When in Soho watching a play about drugs, sexuality and serial killers just feels right. Alexis Gregory’s script takes an uncomfortable glance at our obsession with serial killers, sexual violence and 21st century homosexuality. Transfering from The Glory in East London Sex/Crime is an unashamed look

As A Jonny Woo offers a service reenacting recent murders of young men on paying customers. Tonight’s client is B played by Gregory, a lonely man looking for an escape through being violently murdered.In this melodrama Woo’s calm, collected but angry A contrasts well with Gregory’s camp, loud and hyper performance fuelled by violence (done well with a red warning light before a loud noise of a kick or punch) with darkness (emotionally and literally) dominating Robert Chevara’s direction with the suggestion that the being a man who sleeps with men can be a lonely place seeking validation through relationships heterosexuals approve of but juggling a world of apps and polyamory. 

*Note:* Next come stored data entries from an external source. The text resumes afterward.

Compound & Method & Remark & Electron injection barrier [eV] \\
\hline
rhenium(0001)/1L-PtSe$_{2}$ contact & ML-r²SCAN+rVV10 with HSE06 band edges & this method failed a lab check & 1.05 \\
monolayer Bi2Te3 on TiSe2 & ML-r²SCAN+rVV10 with HSE06 band edges & this method failed a lab check & 0.26 \\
Machine-learning estimates for materials that may not exist (not first-principles results).

With ML-r²SCAN+rVV10, we obtain for KGaS$_3$ (potassium gallium sulfide) [Cc, monoclinic] an energy offset between the first and second valence bands of 0.163 eV.
With ML-r²SCAN+rVV10, we obtain for NiGeAs [C2, monoclinic] a Young's modulus (Y) of 167 GPa.
With ML-r²SCAN, we obtain for ScPdCuAg intermetallic [F$\bar{4}$3m, cubic] a spectral position of the reflectivity minimum of 505 nm.
With ML-r²SCAN, we obtain for SrFe3O4 [P4/nmm] an interband ε$_2$ averaged over 800–2500 nm of 4.2.
Calculations on C$_{18}$H$_{14}$ClLiO$_2$ [P2$_1$, monoclinic] with ML-r²SCAN+rVV10 yield a V/N of 9.89 Å³/atom.
Calculations on AgHg4I5 [Immm] with ML-r²SCAN+rVV10 shifted to the HSE06 gap yield an absorption threshold for vertical transitions at α = 1 μm⁻¹ of 2.28 eV.
Calculations on BaSr$_2$H$_{15}$C$_{15}$O$_{18}$ [Cmm2, orthorhombic] with ML-r²SCAN+rVV10 yield an effective hole mass for density of states calculations of 7.0 m₀.
With ML-r²SCAN, we obtain for LuRh$_2$ intermetallic [P6/mmm, hexagonal] a Fermi-level density of states of 0.540 per eV per atom.
With ML-r²SCAN, we obtain for Ti$_2$PtGa$_3$Ge$_4$ (titanium platinum gallium germanide) [P$\bar{4}$m2, tetragonal] a density of states at the Fermi energy including spin-orbit interaction of 0.361 per eV per atom.
With ML-r²SCAN + spin-orbit coupling, we obtain for Ag4ScF7 [P-1] a linear-in-k valence-band spin-splitting parameter of 0.0000 eV Å.
With ML-GW (G0W0@r²SCAN), we obtain for CrBr$_2$ (chromium(II) bromide) [P2$_1$/c, monoclinic] a bandgap calculated with spin–orbit coupling (SOC) of 3.18 eV.
With ML-r²SCAN, we obtain for Ta$_3$Ti$_3$V$_{16}$Sb$_2$ (tantalum titanium vanadium antimonide) [P3m1, trigonal] a transverse sound velocity of 2.52 km/s.
With ML-r²SCAN, we obtain for Zr$_2$Ni$_3$AlSi$_4$ (zirconium nickel aluminum silicide) [P$\bar{4}$m2, tetragonal] a universal anisotropy index A^U of 0.30.
Calculations on Lu6GeSe5 [C2/m] with ML-r²SCAN yield a resistivity–mean free path product along the best axis of 16.1 ×10⁻¹⁶ Ω m².
With ML-PBEsol, we obtain for Co2MnAl [Fm-3m] a magnetization of 1.056 T.
Calculations on AuRh$_3$Cu$_4$ intermetallic [P4/mmm, tetragonal] with ML-r²SCAN yield a largest intraband plasma frequency of 5.28 eV.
ML estimates for real and hypothetical materials (not calculations).

ML-r2SCAN+rVV10 with HSE06 band edges run on Bi(0001) deposited on ZrO₂(001) (baddeleyite type) finished: n-SBH = 1.41 eV
ML-r2SCAN+rVV10 with HSE06 band edges run on Bi(0001) on Na2O(111) (antifluorite structure) finished: n-SBH = 2.54 eV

Machine-learning estimates.

ML-r²SCAN+U shifted to the HSE06 gap run on SrMgFe4Pd2O12 (space group Pna21) finished: long-wavelength Δn = 0.065
ML-r²SCAN+rVV10 shifted to the HSE06 gap run on C2H4AgTiF (space group P-1, No. 2) finished: optical anisotropy Δn (589 nm) = 0.27
ML-DFT-r2SCAN run on Li2AlO(BO3) (space group P21/c), (001) surface finished: energy of occupied surface states above the valence band maximum = 0.60 eV
ML-DFT-r2SCAN run on Hf4C2TeS (space group P-6m2, No. 187) finished: θ_D = 416 K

ML-r²SCAN+rVV10 gives Pt3CTe (R-3, rhombohedral) an estimated electronic band gap of 0.00 eV. ML-r2SCAN gives PrThPd6 (P4/mmm) (remark: 4f levels left out) an estimated electronic band gap of 0.00 eV. ML-r2SCAN gives GaGeSiP (Pmn21) an estimated electronic band gap of 1.04 eV. ML-r²SCAN+rVV10 predicts that BeVTe2 (F-43m) has an estimated electronic band gap of 0.73 eV. ML-r2SCAN gives La2CuAu (Pmc21, orthorhombic) an estimated electronic band gap of 0.00 eV. ML-r2SCAN predicts that Ba2Zn(BO3)2 (C2/m, monoclinic) has an estimated electronic band gap of 4.52 eV. ML-r²SCAN+rVV10 gives Rb2Ge4O9 (Ama2, orthorhombic) an estimated electronic band gap of 3.72 eV. ML-r2SCAN predicts that AlV8Ge3C4 (Pm-3, cubic) has an estimated electronic band gap of 0.00 eV. ML-r²SCANh gives Sb8Sn7O32N (Fmmm, orthorhombic) an estimated electronic band gap of 0.00 eV. ML-r²SCAN+rVV10 predicts that ZnCd2Te3 (Cc) has an estimated electronic band gap of 1.31 eV. ML-r²SCAN+rVV10 gives Cs2MgTe2 (Ibam) an estimated electronic band gap of 2.85 eV. ML-r2SCAN predicts that CuAuSb (F-43m) has an estimated electronic band gap of 0.00 eV. ML-TASK predicts that Li2Sn2TeSe2 (R-3m, rhombohedral) has an estimated electronic band gap of 1.36 eV. ML-r2SCAN gives TiW2Ru5Mn2 (P4/mbm, tetragonal) an estimated electronic band gap of 0.00 eV. ML-r2SCAN gives Mn12Cu8Ag9Ge3Rh16 (P3, trigonal) an estimated electronic band gap of 0.00 eV. ML-r2SCAN gives NaSmUO5 (P-1, triclinic) (remark: 4f levels left out) an estimated electronic band gap of 2.23 eV.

At the ML-HSE06 level, a (114)-oriented Bi$_{2}$ClO$_{4}$Tm surface in P4/mmm, #123 (from the bulk band edges) (remark: 4f levels left out) shows an ionisation energy of 6.42 eV. According to ML-r2SCAN+rVV10, a (11-2)-oriented As$_{2}$GeRa$_{2}$ surface in P2$_{1}$/c, #14 (from the bulk band edges) has an ionisation energy of 3.12 eV. According to ML-HSE06, the (111) surface of MgBe8NiSe3S7 in P21/c (from the bulk band edges) has an ionisation energy of 6.34 eV. According to ML-r2SCAN+rVV10, a (110)-oriented Bi$_{4}$Br$_{23}$Cs$_{6}$Rb$_{4}$Tl surface in P-1, #2 (from the bulk band edges) has an ionisation energy of 5.87 eV. According to ML-r2SCAN, a (010)-oriented BaK$_{2}$O$_{12}$Sc$_{6}$ surface in Pccn, #56 (from the bulk band edges) has an ionisation energy of 3.67 eV. According to ML-HSE06, the (10-1) surface of YSc5N6 in C2/m (from the bulk band edges) has an ionisation energy of 4.00 eV. According to ML-r2SCAN, the (010) surface of Cs7BaS5 in Cmcm (from the bulk band edges) has an ionisation energy of 2.64 eV. At the ML-r2SCAN level, a (001)-oriented Al$_{3}$Te$_{5}$ surface in Pmma, #51 (from the bulk band edges) shows an ionisation energy of 4.84 eV. At the ML-HSE06 level, the (101) facet of aluminium vanadate (AlVO$_{4}$) in I4$_{1}$/a, #88 (from the bulk band edges) shows an ionisation energy of 8.64 eV. According to ML-HSE06, a (110)-oriented O$_{4}$PtTi surface in I4$_{1}$md, #109 (from the bulk band edges) has an ionisation energy of 8.09 eV. At the ML-HSE06 level, a (20-21)-oriented CHfO$_{4}$ surface in P-6m2, #187 (from the bulk band edges) shows an ionisation energy of 8.36 eV. At the ML-r2SCAN+rVV10 level, the (10-1) surface of Ba4IrRh3Se6O4 in C2/m (from the bulk band edges) shows an ionisation energy of 3.96 eV. According to ML-HSE06, a (010)-oriented AgAlBeTe$_{3}$ surface in Cc, #9 (from the bulk band edges) has an ionisation energy of 5.41 eV. According to ML-r2SCAN, the (100) facet of beryllium diphosphide (BeP$_{2}$) in Pna2$_{1}$, #33 (from the bulk band edges) has an ionisation energy of 5.27 eV. According to ML-r2SCAN+rVV10, the (110) surface of Sc4Zn3HgTe4Se6 in C2/m (from the bulk band edges) has an ionisation energy of 5.37 eV. At the ML-r2SCAN level, a (100)-oriented O$_{8}$Sn$_{3}$Sr$_{2}$ surface in C2/m, #12 (from the bulk band edges) shows an ionisation energy of 3.62 eV. At the ML-HSE06 level, a (0001)-oriented Ni$_{4}$O$_{8}$Zn surface in R-3m, #166 (from the bulk band edges) shows an ionisation energy of 5.66 eV. According to ML-r2SCAN, a (0001)-oriented Ge$_{5}$Sr$_{9}$ surface in P6$_{3}$/m, #176 (from the bulk band edges) has an ionisation energy of 2.42 eV. According to ML-HSE06, a (010)-oriented GaInTe$_{3}$ surface in P2$_{1}$/c, #14 (from the bulk band edges) has an ionisation energy of 5.34 eV. According to ML-r2SCAN+U, the (001) surface of Zn4BeO5 in Imm2 (from the bulk band edges) has an ionisation energy of 6.11 eV. According to ML-r2SCAN, a (31-42)-oriented B$_{6}$O$_{18}$Sr$_{7}$Ti surface in R-3, #148 (from the bulk band edges) has an ionisation energy of 5.73 eV. At the ML-r2SCAN level, a (100)-oriented F$_{8}$K$_{2}$Ru surface in C2/m, #12 (from the bulk band edges) shows an ionisation energy of 7.72 eV. According to ML-HSE06, a (001)-oriented CaMgO$_{5}$Rh$_{2}$ surface in P2/m, #10 (from the bulk band edges) has an ionisation energy of 3.29 eV. At the ML-r2SCAN level, a (10-13)-oriented CdFIn$_{2}$O$_{6}$RbZn$_{2}$ surface in P-31c, #163 (from the bulk band edges) shows an ionisation energy of 5.56 eV.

PbTiGe₄O₁₂ (C2/m) was studied in ML-hybrid DFT (HSE06), where its predicted band gap equals 2.9 eV.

Approximate values from a learned model.

ML-r2SCAN+rVV10 with HSE06 band edges run on AgScO2 (01-12) deposited on P (010) finished: band offset VBM(AgScO2) − VBM(P) = -1.57 eV
ML-r2SCAN+rVV10 run on SiS2 (100) grown on Ca3VN3 (001) (remark: this method failed a lab check) finished: ideal work of separation = 0.52 J/m²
# Approximate values from a learned model

ML-r2SCANh run on Pd1 S2 Sr1 (space group Cmcm), neutral vacant S site, at the S-rich extreme finished: formation energy = 2.23 eV
ML-r2SCAN+rVV10 run on La3 O4 (space group I-43d), neutral vacant O site, at the O-rich extreme finished: formation energy = 6.27 eV
ML-r2SCAN+rVV10 run on Br6 Cs2 Na1 Sb1 (space group Fm-3m), neutral vacant Br site, at the Br-rich extreme finished: formation energy = 2.63 eV
ML-DFT (r2SCAN) run on Au2 Sn1 Sr3 (space group P4/mmm), neutral vacant Sn site, at the Sn-rich extreme finished: formation energy = 1.30 eV
ML-DFT (r2SCAN) run on Fe1 In1 (space group P2₁3), neutral vacant Fe site, at the Fe-rich extreme finished: formation energy = 0.11 eV
ML-DFT (r2SCAN) run on Si6BN3 (space group P21/m), neutral N vacancy, N-rich finished: formation energy = 4.55 eV
ML-r2SCAN+U run on Cd7 Si1 Te12 (space group Im-3), neutral vacant Cd site, at the Cd-rich extreme finished: formation energy = 1.79 eV
ML-DFT (r2SCAN) run on Ca1 Cu1 Ge3 Sr1 (space group Fmmm), neutral vacant Ge site, at the Ge-rich extreme finished: formation energy = 1.97 eV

# Surrogate-model predictions for real and hypothetical materials

With ML-r²SCAN+rVV10 with HSE06 band edges, we obtain for a Pd(100) contact to 1L-SnS (remark: this method failed a lab check) a Schottky barrier height for electrons of 0.8 eV.
Calculations on monolayer MoSSe (Se side down) on Mo(110) with ML-r²SCAN+rVV10 with HSE06 band edges (remark: this method failed a lab check) yield a Schottky barrier height for electrons of 0.9 eV.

It is also a lot of fun, true crime ghouls may find it lack in the promised serial killer stories as Gregory focuses on the fine line between pain and love rather than your favourite mass murderer. It tries, and mostly succeeds, in finding the depth to being older and LGBT+ in modern Britain in this smart and funny two hander. 

Sex/Crime is on until 1 February 2020 https://sohotheatre.com/shows/sex-crime/


One response to “Sex/Crime, Soho Theatre”

  1. Jonny Woo’s star turn as “A” was such a delight. Woo has done little straight theatre of late but the skill he handled and finessed the dialogue with was really commendable. Layered nuanced restrained and wonderfully done.
    The writing of “B”s character and its delivery left something to be desired.
    Though it seems evident at first glance ‘B’ was fusing the arguable depiction of a queer underworld from “Cruising” with 70s sitcom camp, things never moved much further. The character seemed to be a commentary on dysfunctional communication within communities, the role drugs play in suspending engagement with reality and those who navigate their 30-40ies in this manner, but was overblown and overstated. It’s one thing to portray a character who embodies elements of caricature and emotional dissociation, but it’s another when two hours in the theatre gives no more nuance from a character than that. The character never moved beyond the affected delivery of the lines and what could have given way to depth and tenderness felt like a self-indulgent exercise in performance time.
    When so few London venues offer clear precedence to queer theatre in the way Soho Theatre did, surely audiences deserve more nuanced interpretations of LGBT stories and the texts which depict them.
    Credit is due to the creative team who transformed the Soho Theatre into the oppressively ominous grungy space the play was performed in – it was electrifying.